Huckabee questions tenet of Romney's Mormon faith

Washington, USA - Republican presidential candidate Mike Huckabee said he considers his rival Mitt Romney's Mormon faith a religion, not a cult, but questioned whether Mormons believe "Jesus and the devil are brothers."

Huckabee raised the question on his own in an interview to appear in The New York Times magazine on Sunday, and ignited a new flap in the up-for-grabs race to be the Republican Party's nominee in the November 2008 presidential election.

Huckabee was asked if he considered Mormonism a cult or a religion. "I think it's a religion," he said in the interview, published on the newspaper's Web site on Wednesday. "I really don't know much about it."

Then he asked: "Don't Mormons believe that Jesus and the devil are brothers?"

Huckabee, a Baptist minister and former Arkansas governor, has surged in public opinion polls and is now ahead of Romney in polls in Iowa, which holds its caucus, the first test of the U.S. state-by-state nominating season, on Jan 3.

Romney responded with a sharp attack on Huckabee's positions on issues such as immigration and taxing and spending. "I think Mike was desperately hoping we would get through this without people taking a close look at his positions and his record," he said.

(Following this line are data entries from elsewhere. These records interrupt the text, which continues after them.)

Simulation summary

1. ordered BeSe0.5S0.5 in P-4m2: r2SCAN meta-GGA calculated density 3.38 g/cm³, energy above the convex hull of competing phases 16 meV per atom, energy of cohesion 4.33 eV atom⁻¹
2. Bi3LiS5 in C2/m: r2SCAN+rVV10 formation energy -0.64 eV atom⁻¹
3. zinc orthotitanate in Imma: r2SCANh, of the electrons alone, at long wavelengths optical birefringence 0.168, refractive index n 2.142 [observed: Zn2TiO4 (Fd-3m): refractive index 2.17 (at 589 nm)]
4. Bi2O2(TeO3) in P1, carriers: electrons: HSE06 with spin-orbit coupling where it matters, at 300 K m*_DOS,e (HSE06) 0.93 m₀
5. PtPdIr in P4/nmm: r2SCAN+rVV10 (remark: the magnetic order is undecided) net magnetization 0.13 μ_B/atom
6. Au3Si4P4H in P63mc: r2SCAN meta-GGA calculated density 5.65 g/cm³, energy of cohesion 3.92 eV atom⁻¹
7. ZnAg5Pd6 in Immm: r2SCAN meta-GGA r2SCAN electron-phonon resistivity at 300 K in the lowest-resistivity direction, including any SOC correction 2.57 μΩ cm
8. MoTaCN in Pmm2: r2SCAN meta-GGA volume 10.6 Å^3/atom
9. TaSn2Pb4AsO13(100) in Pc: r2SCAN meta-GGA surface energy 0.91 J/m^2
10. ordered ScTa0.25Nb0.75O4 in Pmm2: DD-RSH-CAM with spin-orbit coupling calculated Eg 5.13 eV
11. RhOs2LaB2 in Cmmm: a learned potential, on a structure that the potential relaxed and DFT didn't equilibrium volume V0 from ML force field relaxation only (no DFT relaxation) 13.63 Å^3/atom, MLIP formation energy (MLIP-relaxed structure, no DFT relaxation) -0.410 eV atom⁻¹, MLIP energy above competing phases (MLIP-relaxed structure, no DFT relaxation) 67 meV per atom
12. Ti2Co in Fd-3m: r2SCAN meta-GGA net magnetization 0.00 μ_B/atom
13. WRh2O6 in P312: r2SCAN+U net magnetization 0.00 μ_B/atom
14. MnNiAs in F-43m: r2SCAN meta-GGA net magnetization 1.34 μ_B/atom
15. ZnTeO4 in P2/c: derived from AMSET without the carriers' screening of phonons (r2SCAN's bands fitted to HSE06's, with spin-orbit coupling), and from the phonons' Boltzmann equation (r2SCAN) peak p-type ZT at 900 K with the lattice thermal conductivity scaled from 300 K 0.090
16. ordered IrSb2.25As0.75 in R3: r2SCAN meta-GGA bulk modulus 115 GPa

crystal & case & functional & remark & vertical absorption energy for exciting a valence band electron to the defect at charge +3 [eV] \\
\hline
β-gallia & Tc on the Ga site, 4-fold O-coordinated Ga site, mean distance 1.84 Å, total magnetic moment 1 μB for q = +3 and 2 μB for q = +2, metastable configuration for q = +2 & HSE06 hybrid DFT & the host also self-traps holes; such energies were too low in their lab check & 2.17 \\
Calculated properties

PBEsol predicts that K2NiBr4 (space group I4/mmm, no. 139) (remark: doubtful) has an E_form of -1.24 eV/atom. PBEsol gives ordered Hf0.5Zr0.5W2MoC3 (space group Pm, no. 6) an E_form of -0.32 eV/atom.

DFT results

When a Hf_Sc (q = 0) center in ScHfN (P3m1) (27 atoms/cell) is calculated with r2SCAN, the density of states N(E) averaged over approximately E_F ± 0.4 eV is 0.659 states/eV per atom.

We ran TPSS on a neutral Si vacancy (site 2 of 3) in Ca2TiPt3Si4 (P-4m2) (40-atom cell) and found that its density of states N(E) averaged over approximately E_F ± 0.4 eV is 0.511 states/eV per atom.

We ran r2SCAN+rVV10 on an In_Mg center in MgY₃Zn₄ (R3̄m) (1/4 substitution) and found that its density of states N(E) averaged over approximately E_F ± 0.4 eV is 0.544 states/eV per atom.

When a Bᵢ (q = 0) center in Ca₈Sb₅P (I4̄) (28 atoms/cell) is calculated with PBEsol, the density of states N(E) averaged over approximately E_F ± 0.4 eV is 0.365 states/eV per atom.

When a Pt_Ni (q = 0) center (site 4 of 4) in Mn₂PtNi₉ (Cmmm) (24 atoms/cell) is calculated with PBEsol, the density of states N(E) averaged over approximately E_F ± 0.4 eV is 1.337 states/eV per atom, the spin polarization ratio near the Fermi energy is -7.86 %, the net spin magnetization integrated over the cell is 21.76 μB and the maximum local spin moment is 3.095 μB.

We ran WC on ZrTaCo₃Ni (R3m) (remark: doubtful: the average over energy may be far from the value at the Fermi level itself, and can even change the other way) and found that its density of states N(E) averaged over approximately E_F ± 0.4 eV is 1.283 states/eV per atom.

We ran PBEsol on La₂RhPtZn₄ (Amm2) (remark: doubtful: it relaxed to a cell whose proportions differ from the given one's by over 8%) and found that its density of states N(E) averaged over approximately E_F ± 0.4 eV is 0.504 states/eV per atom.

We ran HSE06 on SrGaSi (I4₁md) and found that its density of states N(E) averaged over approximately E_F ± 0.4 eV is 0.345 states/eV per atom.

After a debate in Iowa on Wednesday, Huckabee apologized for the comment, made before Romney gave a major speech last week trying to dispel fears about his church, known as The Church of Jesus Christ of Latter-day Saints, particularly among conservative Christians, a key voting bloc.

"I went to Mitt Romney and apologized to him, because I said, I would never try, ever, to try to somehow pick out some point of your faith and make it, you know, an issue," he said on CNN.

He added the comment was taken out of context during a long conversation with the Times reporter. "I asked the question, because I had heard that, and I asked it not to create something. I never thought it would make the story."

In an appearance on Fox News Channel, Romney said he accepted the apology for what he said was a "traditional smear" on the Mormon faith.

"We really shouldn't be attacking a person's religion in this nation," Romney added. "I think Americans are going to ultimately shy away from any effort to define candidates based on their faith."

Religious scholars said under Mormonism all of God's children are brothers and sisters, including Jesus and Satan, but Satan would be considered a disinherited member of God's family who was cast out of God's presence for eternity.

"Spiritually, all God's children are brothers and sisters, so Huckabee would also be the brother of Satan," said Francis Beckwith, who teaches a course on politics and religion at Baylor University in Waco, Texas.

"The way it was expressed by Huckabee is a crude way of putting something that is more complicated than that," he said. "It would be like saying under Catholicism they eat Jesus' flesh. It's a sensationalist way of presenting it."